Allergan is “pleased that it was able to address the rights of all stockholders without the need of guidance from the Delaware Court,” it said today in an e-mailed statement.

The settlement of the Delaware Chancery Court lawsuit puts Valeant “another step closer in its pursuit of Allergan,” Alex Arfaei, an analyst with BMO Capital Markets Corp., said in a note to clients. To call the meeting, Pershing Square, Valeant and other backers of a takeover need support from 25 percent of Allergan shareholders, Arfaei said.
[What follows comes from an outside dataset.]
-14.992], [-6.723, 7.488, -14.974], [-3.529, 3.868, -14.928], [-3.873, 9.865, -13.779], [-0.994, 1.127, -13.701], [-0.848, 6.165, -13.635], [-7.27, 8.536, -13.57], [-3.958, 4.869, -13.365], [1.364, 4.773, -13.155], [-4.836, 7.38, -13.134], [-1.718, 8.578, -13.046], [-1.656, 3.598, -12.989], [0.464, 7.227, -13.003], [-7.878, 5.998, -12.886], [-5.731, 4.67, -12.919], [0.326, 2.034, -12.881], [-2.798, 6.071, -12.323], [-6.316, 9.222, -12.179], [-0.344, 6.122, -11.966], [-3.115, 4.694, -11.56], [-3.092, 7.486, -11.51], [-6.23, 10.669, -11.479], [0.007, 7.612, -11.46], [-6.139, 4.681, -11.462], [0.064, 1.662, -11.432], [-6.153, 7.841, -11.389], [-0.062, 4.735, -11.353], [-1.497, 1.53, -10.383], [-4.612, 4.656, -10.383], [-4.656, 10.738, -10.394], [-1.586, 7.679, -10.36], [-4.597, 7.664, -10.338], [-7.668, 7.75, -10.326], [-1.557, 4.609, -10.303], [1.518, 4.626, -10.308], [-4.616, 3.084, -9.295], [-7.691, 6.149, -9.286], [-4.583, 9.226, -9.271], [-1.55, 3.063, -9.255], [1.558, 6.175, -9.25], [-1.564, 6.163, -9.235], [-4.616, 6.149, -9.232], [1.532, 3.101, -9.207], [-3.087, 3.07, -8.177], [-3.065, 9.245, -8.175], [0.003, 6.163, -8.169], [-6.162, 6.148, -8.176], [-9.221, 6.162, -8.175], [-6.144, 9.239, -8.168], [-0.005, 3.083, -8.153], [-3.088, 6.163, -8.146], [-6.155, 7.694, -7.083], [-0.006, 7.697, -7.077], [-6.154, 4.617, -7.074], [-3.078, 7.708, -7.073], [-0.003, 4.626, -7.074], [-3.08, 4.611, -7.077], [-6.143, 10.779, -7.078], [0.001, 1.539, -7.073], [1.544, 4.619, -5.993], [-7.694, 7.698, -5.99], [-4.619, 7.7, -5.99], [-1.54, 1.538, -5.99], [-1.541, 4.619, -5.987], [-4.613, 10.776, -5.987], [-1.541, 7.698, -5.986], [-4.617, 4.617, -5.987], [1.539, 6.157, -4.898], [-1.539, 3.078, -4.898], [-4.619, 9.236, -4.896], [-7.694, 6.158, -4.897], [-7.695, 9.237, -4.899], [-1.541, 6.158, -4.896], [-4.617, 3.079, -4.895], [-4.616, 6.158, -4.898], [-6.157, 9.236, -3.81], [0.0, 0.0, -3.81], [-3.079, 6.157, -3.81], [-3.079, 9.236, -3.81], [-6.157, 6.157, -3.81], [0.0, 3.079, -3.81], [0.0, 6.157, -3.81], [-3.079, 3.079, -3.81], [-6.157, 10.775, -2.721], [0.0, 1.539, -2.721], [-3.079, 7.696, -2.721], [-6.157, 4.618, -2.721], [-6.157, 7.696, -2.721], [0.0, 4.618, -2.721], [0.0, 7.696, -2.721], [-3.079, 4.618, -2.721], [-4.618, 7.696, -1.633], [-4.618, 10.775, -1.633], [-1.539, 4.618, -1.633], [-1.539, 7.696, -1.633], [-4.618, 4.618, -1.633], [-7.696, 7.696, -1.633], [1.539, 4.618, -1.633], [-1.539, 1.539, -1.633], [-4.618, 9.236, -0.544], [-7.696, 6.157, -0.544], [-1.539, 6.157, -0.544], [-4.618, 3.079, -0.544], [-4.618, 6.157, -0.544], [1.539, 3.079, -0.544], [1.539, 6.157, -0.544], [-1.539, 3.079, -0.544], [-3.079, 6.157, 0.544], [-3.079, 9.236, 0.544], [0.0, 3.079, 0.544], [0.0, 6.157, 0.544], [-3.079, 3.079, 0.544], [-6.157, 6.157, 0.544], [-6.157, 9.236, 0.544], [0.0, 0.0, 0.544], [-3.079, 7.696, 1.633], [-6.157, 4.618, 1.633], [0.0, 4.618, 1.633], [0.0, 7.696, 1.633], [-3.079, 4.618, 1.633], [-6.157, 7.696, 1.633], [-6.157, 10.775, 1.633], [0.0, 1.539, 1.633], [-1.539, 4.618, 2.721], [-1.539, 7.696, 2.721], [-7.696, 7.696, 2.721], [1.539, 4.618, 2.721], [-1.539, 1.539, 2.721], [-4.618, 4.618, 2.721], [-4.618, 7.696, 2.721], [-4.618, 10.775, 2.721], [-1.539, 6.157, 3.81], [-4.618, 3.079, 3.81], [1.539, 3.079, 3.81], [1.539, 6.157, 3.81], [-1.539, 3.079, 3.81], [-4.618, 6.157, 3.81], [-4.618, 9.236, 3.81], [-7.696, 6.157, 3.81], [-0.001, 3.08, 4.892], [-0.006, 6.16, 4.9], [-6.153, 6.168, 4.905], [-6.155, 9.234, 4.896], [-9.234, 6.16, 4.896], [-3.082, 3.073, 4.896], [-3.079, 6.161, 4.897], [-3.076, 9.226, 4.892], [0.013, 1.547, 5.978], [-6.139, 4.605, 5.964], [-3.065, 4.62, 5.972], [-6.169, 10.769, 5.977], [-0.013, 4.617, 5.987], [-0.018, 7.695, 6.004], [-6.138, 7.716, 6.016], [-3.094, 7.694, 6.006], [-1.525, 1.539, 7.054], [-4.606, 10.766, 7.023], [-4.597, 4.613, 7.041], [1.523, 4.619, 7.07], [-7.689, 7.728, 7.085], [-1.548, 4.603, 7.081], [-1.574, 7.689, 7.103], [-4.607, 7.709, 7.144], [-7.648, 6.151, 8.043], [1.535, 6.182, 8.125], [-1.519, 3.043, 8.157], [-4.6, 3.094, 8.138], [-4.592, 6.12, 8.183], [1.507, 3.095, 8.212], [-1.58, 6.137, 8.217], [-4.611, 9.281, 8.221], [-6.069, 12.07, 9.091], [-6.174, 5.996, 9.21], [-3.021, 9.599, 9.234], [0.017, 6.131, 9.231], [-3.053, 2.981, 9.221], [-0.027, 3.218, 9.307], [-6.199, 9.647, 9.254], [-3.117, 5.926, 9.314], [-0.203, 7.534, 10.917], [-6.41, 4.936, 11.04], [-0.199, 2.573, 11.21], [-3.282, 6.217, 11.252], [-6.379, 9.8, 11.281], [-7.31, 7.338, 11.345], [-4.206, 8.486, 11.421], [-1.103, 4.845, 11.436], [1.996, 6.106, 11.447], [-4.178, 3.672, 11.512], [-1.87, 2.388, 11.87], [-1.91, 7.298, 11.859], [-4.96, 6.053, 11.901], [-4.995, 10.933, 11.858], [1.189, 3.61, 11.938], [-5.411, 7.08, 13.282], [-8.44, 5.875, 13.272], [-2.292, 8.345, 13.279], [-2.311, 3.404, 13.286], [0.786, 4.651, 13.316], [-0.057, 7.07, 13.631], [-6.23, 4.591, 13.643], [-0.057, 2.13, 13.666], [-3.13, 5.832, 13.692], [-6.217, 9.516, 13.704], [-7.094, 7.021, 14.026], [-4.007, 8.252, 14.047], [-0.925, 4.587, 14.047], [-4.014, 3.342, 14.05], [2.15, 5.806, 14.05], [-1.319, 5.599, 15.529], [-4.388, 9.296, 15.526], [1.764, 6.834, 15.527], [-4.4, 4.357, 15.526], [-7.478, 8.057, 15.526], [-2.176, 3.092, 15.905], [-5.258, 6.789, 15.892], [0.901, 4.332, 15.896], [-2.173, 8.023, 15.886], [-5.253, 11.721, 15.887], [0.053, 6.75, 16.28], [-6.105, 4.29, 16.269], [0.052, 1.829, 16.279], [-3.024, 5.53, 16.279], [-6.103, 9.216, 16.285], [-0.338, 7.776, 17.765], [-6.493, 5.326, 17.721], [-0.331, 2.847, 17.764], [-3.408, 6.546, 17.749], [-6.492, 10.248, 17.765], [-1.19, 5.282, 18.146], [-4.267, 8.975, 18.14], [1.889, 6.525, 18.128], [-4.261, 4.049, 18.127], [-7.345, 7.759, 18.155], [-2.055, 2.786, 18.508], [-5.131, 6.495, 18.489], [1.028, 4.019, 18.505], [-2.06, 7.694, 18.498], [-5.126, 11.396, 18.503]]}}, {"contact_face": "(10-11)", "contact_strains_percent": [-0.5, -4.8], "area_angstrom2": 56.9, "formula": "C51B50Lu24Si54", "electron_barrier_eV": 0.52, "hole_barrier_eV": 1.7, "interface_energy_J_per_m2": 2.41, "rough_electron_barriers_at_the_semiconductors_upper_and_lower_faces_from_the_field_in_its_middle_eV": [-0.05, 1.09], "k_mesh": [4, 4, 1], "largest_force_eV_per_angstrom": 0.092, "relaxation_settled": true, "thickest_mixed_layer_angstrom": 0.0, "contact_atoms": 74, "contact_atoms_over_3.6_angstrom_from_the_semiconductors": 48, "structure_from_the_learned_potential": {"lattice_angstrom": [[6.157, 0.0, 0.0], [0.0, 9.236, 0.0], [-3.01, -1.6, 33.879]], "species": ["B", "B", "B", "B", "Lu", "Lu", "Lu", "Lu", "B", "B", "B", "B", "B", "B", "B", "B", "B", "B", "Lu", "Lu", "Lu", "Lu", "B", "B", "B", "C", "C", "C", "Si", "Si", "Si", "Si", "Si", "Si", "C", "C", "C", "C", "C", "C", "Si", "Si", "Si", "Si", "Si", "Si", "C", "C", "C", "C", "C", "C", "Si", "Si", "Si", "Si", "Si", "Si", "C", "C", "C", "C", "C", "C", "Si", "Si", "Si", "Si", "Si", "Si", "C", "C", "C", "C", "C", "C", "Si", "Si", "Si", "Si", "Si", "Si", "C", "C", "C", "C", "C", "C", "Si", "Si", "Si", "Si", "Si", "Si", "C", "C", "C", "C", "C", "C", "Si", "Si", "Si", "Si", "Si", "Si", "C", "C", "C", "C", "C", "C", "Si", "Si", "Si", "Si", "Si", "Si", "C", "C", "C", "C", "C", "C", "Si", "Si", "Si", "Si", "Si", "Si", "B", "B", "B", "B", "B", "Lu", "Lu", "Lu",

He estimates they are about halfway there.

Valeant, based in Laval, Quebec, twice raised its bid to buy Allergan as part of its strategy to become one of the world’s five biggest drugmakers.

“We are pleased that further court action is not necessary to enable us to proceed with calling a special meeting of Allergan shareholders,” Ackman said today in a statement.

Ackman’s hedge fund owns 9.7 percent of Irvine, California-based Allergan in a joint venture with Valeant called PS Fund 1 LLC.

Allergan’s anti-takeover provision allows shareholders to buy large amounts of stock at a discount if anyone obtains 10 percent of the company, making a hostile takeover prohibitively expensive.

The case is PS Fund 1 LLC v. Allergan, CA9760, Delaware Chancery Court (Wilmington).